I made a couple novice errors – I should have left the unit on all the time, and not turn it on when I started shooting. I forgot sometimes to turn it off, and when turning it on, was actually turning it off. However, this resulted in my discovering that the device tracks from inside the car, because one of the gps files tracks the road travelled from a place somewhere along the summit road to where I stopped at the serpentine sunflower place. One can actually see the movement (yellow line) out of the car, to where I started shooting toyon and other plants down the road. The software only tags .jpg images. I need (sometime) to learn more about the uses once the tags are added to the images, and if other software can add it to the original raw image.

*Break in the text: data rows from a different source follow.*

CdSb2PbO6 (R3) / r2SCAN / mass density: 6.591 g/cm³ / mean nearest-neighbour (NN) spacing: 2.035 Å / unit-cell parameter a: 6.056 Å / lattice parameter c: 15.69 Å / average Sb-site bond length (6 nearest neighbors): 2.512 Å
NbW3 (Immm) / PBEsol / bulk modulus B_0: 286 GPa
CdSnF6 (P312) / r²SCAN+D3(BJ) / heat of formation: -2.65 eV per atom
Ta3AsP2 (P-6m2) / PBEsol / minimum optical phonon frequency ω_min at the Γ point (imaginary modes negative): 127.3 cm^-1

Computed values

Crystal & System & Functional & Remark & Barrier for 10 Å migration out of its deepest site [eV] \\
\hline
Ga atom dissolved interstitially in amorphous InGaZnO₄ & q = +3, cell-to-cell mean & DD-PBE0 on r²SCAN geometries & not checked against measurements; a learned potential made the glass & 2.99 \\
Li atom dissolved interstitially in amorphous ZnSnO₃ & q = +1, cell-to-cell mean & DD-PBE0 on r²SCAN geometries & not checked against measurements; a learned potential made the glass & 1.58 \\
Rb atom dissolved interstitially in amorphous Al₂O₃ & q = +1, cell-to-cell mean & DD-PBE0 on r²SCAN geometries & not checked against measurements; a learned potential made the glass; a lower path may be missing & 4.79 \\
Co atom dissolved interstitially in amorphous Si₃N₄ & q = +1, cell-to-cell mean & r²SCAN & not checked against measurements; a learned potential made the glass; the guest binds to a flaw of the glass in some cells; a lower path may be missing & 2.58 \\
Al atom dissolved interstitially in amorphous Ta₃N₅ & q = +3, cell-to-cell mean & DD-PBE0 on r²SCAN geometries & not checked against measurements; a learned potential made the glass; a lower path may be missing & 3.17 \\
single Cu impurity in hydrogenated a-SiC with 42% H & q = +1, cell-to-cell mean & PBEsol on r²SCAN geometries & not checked against measurements; the glass is a bond-switching model & 1.69 \\
an extra Li atom in amorphous ZrO2 & charge +1, mean over cells & r²SCAN & not checked against measurements; a learned potential made the glass & 2.28 \\
interstitial La in a-SiCN:H with 39 at.% H & q = +1, cell-to-cell mean & PBEsol on r²SCAN geometries & not checked against measurements; the glass is a bond-switching model; a lower path may be missing & 3.85 \\
Rb atom dissolved interstitially in amorphous Si₃N₄ & q = +1, cell-to-cell mean & DD-PBE0 on r²SCAN geometries & not checked against measurements; a learned potential made the glass; the guest binds to a flaw of the glass in some cells; a lower path may be missing & 6.82 \\
interstitial Ga in a-SiCN:H with 39 at.% H & q = 0, cell-to-cell mean & r²SCAN+rVV10 on r²SCAN geometries & not checked against measurements; the glass is a bond-switching model; a lower path may be missing; charge or spin leaves the guest in some cells & 1.74 \\
an extra Rb atom in hydrogenated amorphous silicon nitride (SiN:H) with 20% H & charge +1, mean over cells & HSE06 on r²SCAN geometries & not checked against measurements; the glass is a bond-switching model; the guest binds to a flaw of the glass in some cells; a lower path may be missing & 2.55 \\
Mg dissolved interstitially in low-k organosilicate glass (SiCOH) with two CH3 groups for every three Si & q = +2, cell-to-cell mean & PBEsol on r²SCAN geometries & not checked against measurements; the glass is a bond-switching model; a saddle is unconfirmed & 1.98 \\
an extra Sn atom in fluorosilicate glass (SiOF) with 7% F & charge +1, mean over cells & DD-PBE0 on r²SCAN geometries & not checked against measurements; the glass is a bond-switching model; a lower path may be missing & 1.12 \\
extra K atom in OSG (SiCOH) in which one quarter of the bridges are CH₂ & q = +1, cell-to-cell mean & HSE06 on r²SCAN geometries & not checked against measurements; the glass is a bond-switching model & 1.02 \\
Sn interstitial in hydrogenated amorphous silicon nitride (a-SiN:H, 20 at.% H) & q = 0, cell-to-cell mean & PBEsol on r²SCAN geometries & not checked against measurements; the glass is a bond-switching model; a lower path may be missing; the guest binds to a flaw of the glass in some cells & 2.61 \\
an extra Al atom in amorphous ZrO2 & charge +3, mean over cells & DD-PBE0 on r²SCAN geometries & not checked against measurements; a learned potential made the glass; a lower path may be missing & 3.63 \\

(Toyon, Christmas Berry – November 29, 2008)
Toyon or Christmas Berry was glorious, and a number of pictures are included in the slideshow. “Fading” – there were a number of plants that were still flowering despite mostly drying branches. “Fruits” – many plants had berries or dried fruit. “Fresh” – new leaves were seen on old and new bush lupine, possibly a monkeyflower at the summit, and flowers on chaparral currant. The still-flowering plants were mostly found near seeps. One of the seeps still had apparent water flow, and this was where the faded butterfly was seen, as well as the bush monkeyflower. California fuschia grows in a variety of places, and is always a late bloomer.
(Yucca dried fruit, and seeds – November 29, 2008)
(Coyote Bush dried fruit, and wind-dispersed seed – November 29, 2008)
(Cottonwood – November 29, 2008)
The sycamore leaves are not quite red yet; however I came across a glorious cottonwood, highlighted by the sun. Hopefully, there will be time to get out again at the end of the year for redder leaves.